Enterprise Resilience Management Blog: Globalization and Resilient Enterprises
The emerging business model of the 21st century is not, in fact, “multinational”. This new kind of organisation – at IBM we call it “the globally integrated enterprise” – is very different in its structure and operations. Many parties to the globalisation debate mistakenly project the twentieth-century multinational on to 21st century global reality. This happens as often among free-market advocates as among those opposed to globalisation.
Tom Barnett’s take on the same letter to the Times
Met a fascinating thinker a while back who noted that it took building architecture quite some time to adjust to the new capabilities forged by the advances in internal skeleton design that kicked off the era of skyscrapers. For centuries (thousands of years, really), architecture was limited by the reality of stacking blocks on top of one another, buttressing here and there, adding the arch, but overall, pretty limited, so buildings all looked basically the same.
Then came the capacity for internal skeletons made of metal, and yet, quite a few years pass before any new movement arises in architecture to account for this new capacity.
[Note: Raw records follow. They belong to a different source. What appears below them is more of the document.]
[DFT-r2SCAN] cubic ZnFe₃ in #225: formation energy = 0.04 eV per atom
[DFT-r2SCAN] rhombohedral Ru₄Ti₃Sb₂ in #160: formation energy = -0.68 eV per atom
[DFT-PBEsol] monoclinic ZnIr₃Ti₂ in #12: formation energy = -0.75 eV per atom
[DFT-r2SCAN] TaW2Au in P4/nmm: formation energy = -0.03 eV per atom
[DFT-r2SCAN] hexagonal manganese monogermanide (MnGe) in #194: formation energy = -0.12 eV per atom
[DFT-r2SCAN] KNi5InN2 in P4/mmm: formation energy = -0.06 eV per atom
[DFT-r2SCAN] rhombohedral Os₃ReTa₃Lu in #166: formation energy = -0.38 eV per atom
[DFT-r2SCAN] tetragonal W₄VSb in #129: formation energy = -0.02 eV per atom
[DFT-r2SCAN] tetragonal Pt₂Pd₅IrCo₂ in #123: formation energy = 0.00 eV per atom
[DFT-r2SCAN] orthorhombic AlCuSi₂As₄ in #31: formation energy = -0.21 eV per atom
[r²SCANh] triclinic K₁₆N₁₆O₁₆ClF₃₁ in #1: formation energy = -1.40 eV per atom
[DFT-r2SCAN] trigonal Ir₂NiO₆ in #150: formation energy = -0.92 eV per atom
[DFT-r2SCAN] Mg2CdO3 in P-3m1: formation energy = -2.36 eV per atom
[DFT-r2SCAN] triclinic V₄Li₃NaO₁₂ in #1, non-spin-polarized: formation energy = -2.53 eV per atom
[DFT-r2SCAN] orthorhombic NbTi₃LaN₅ in #25: formation energy = -1.69 eV per atom
[DFT-r2SCAN] cubic CoTiGe in #216: formation energy = -0.45 eV per atom
[DFT-HSE06] Ni2FeSbO6 in R3: formation energy = -1.53 eV per atom
[DFT-r2SCAN] orthorhombic Ir₂Mo in #63: formation energy = -0.36 eV per atom
[DFT-r2SCAN] trigonal PbBAsO₅ in #144: formation energy = -1.79 eV per atom
[DFT-r2SCAN] hexagonal indium monotelluride (InTe) in #190: formation energy = -0.47 eV per atom; vs experimental value: InTe (I4/mcm): formation enthalpy -0.373 eV/atom (298 K)
[DFT-r2SCAN] cubic Na₃Al₂P₃O₁₂ in #230: formation energy = -2.69 eV per atom
[r²SCAN+rVV10] hexagonal Bi₄SnTi₃Cs in #191: formation energy = -0.39 eV per atom
[DFT-r2SCAN] SrPt3Al2 in P6/mmm: formation energy = -1.11 eV per atom
[r²SCAN+U] orthorhombic rubidium chromate (Rb₂CrO₄) in #62: formation energy = -2.08 eV per atom; vs experimental value: formation enthalpy -2.094 eV/atom (298 K)
[r²SCAN+rVV10] monoclinic Rb₃SeS₄ in #5: formation energy = -0.86 eV per atom
[DFT-r2SCAN] tetragonal MgLiOF in #123: formation energy = -2.76 eV per atom
[HSEsol] orthorhombic Mo₂PtO₈ in #58: formation energy = -1.49 eV per atom
[r²SCAN+U] CrTa16Mo7O48 in Cm: formation energy = -2.75 eV per atom
[DFT-r2SCAN] hexagonal Ba₃BO₃P in #194: formation energy = -2.50 eV per atom
[DFT-r2SCAN] orthorhombic Ga₆CdHg₂Pd₂Ir₄Ru in #25: formation energy = -0.40 eV per atom
[DFT-r2SCAN] ScMoGa5Ge in Cmmm: formation energy = -0.21 eV per atom
[r²SCAN+rVV10] tetragonal AuCs₅Se₂ in #140: formation energy = -1.05 eV per atom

First-principles data

Crystal & Symmetry & Case & Functional & Result \\
\hline
LuCu₂O₄ & #88 & Zn on the Cu site, substituted fraction x = 1/8 & MACE-MPA-0 (machine-learned potential) & substitution energy -1.1 eV \\
AgGa₃Al & #186 & - & PET-MAD-S 1.6 (machine-learned potential) & VRH shear modulus G 11.05 GPa; E_Hill 31.50 GPa; elastic stiffness c11 84.68 GPa; elastic stiffness c12 60.79 GPa; elastic stiffness c13 62.41 GPa; elastic stiffness c33 93.99 GPa \\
At the HSE06 level, CsO3Br (R3m) shows a formation energy of -0.59 eV atom⁻¹. Experimentally, it has a formation enthalpy of -0.7763 eV/atom (single crystal, 298 K). According to HSE12s, the (10-10) surface of YCoGa (P-62m) (11.9 Å film) has a work function of 3.01 eV. At the r2SCAN level, a neutral Al vacancy (site 1 of 5) in Al5As2Sb3 (R3m) (40-atom cell) (remark: doubtful: the moment doesn't fit the electron count, so bands are partly filled on this k-mesh) shows a net spin magnetic moment per cell of 1.219 μB and a largest on-site spin moment of 0.297 μB. At the PBEsol level, V_Ga^{×} (9-fold site) in BaGa4Mg6 (P-6m2) (33-atom cell, from the pure elements) shows a formation enthalpy of 1.39 eV.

Buildings were being built in largely the same way, just taller.
But eventually, architects break that mold and new buildings arise with the new building forms. But naturally, there was a lag, or a lack of imagination that had to be overcome.
This guy’s point was that the same was true for the rise of information technology: we had all this new capacity but kept using it in all the same old corporate structures. This was basically Art Cebrowski’s point about the military: “you’re still thinking largely in terms of platforms instead of the possible net.”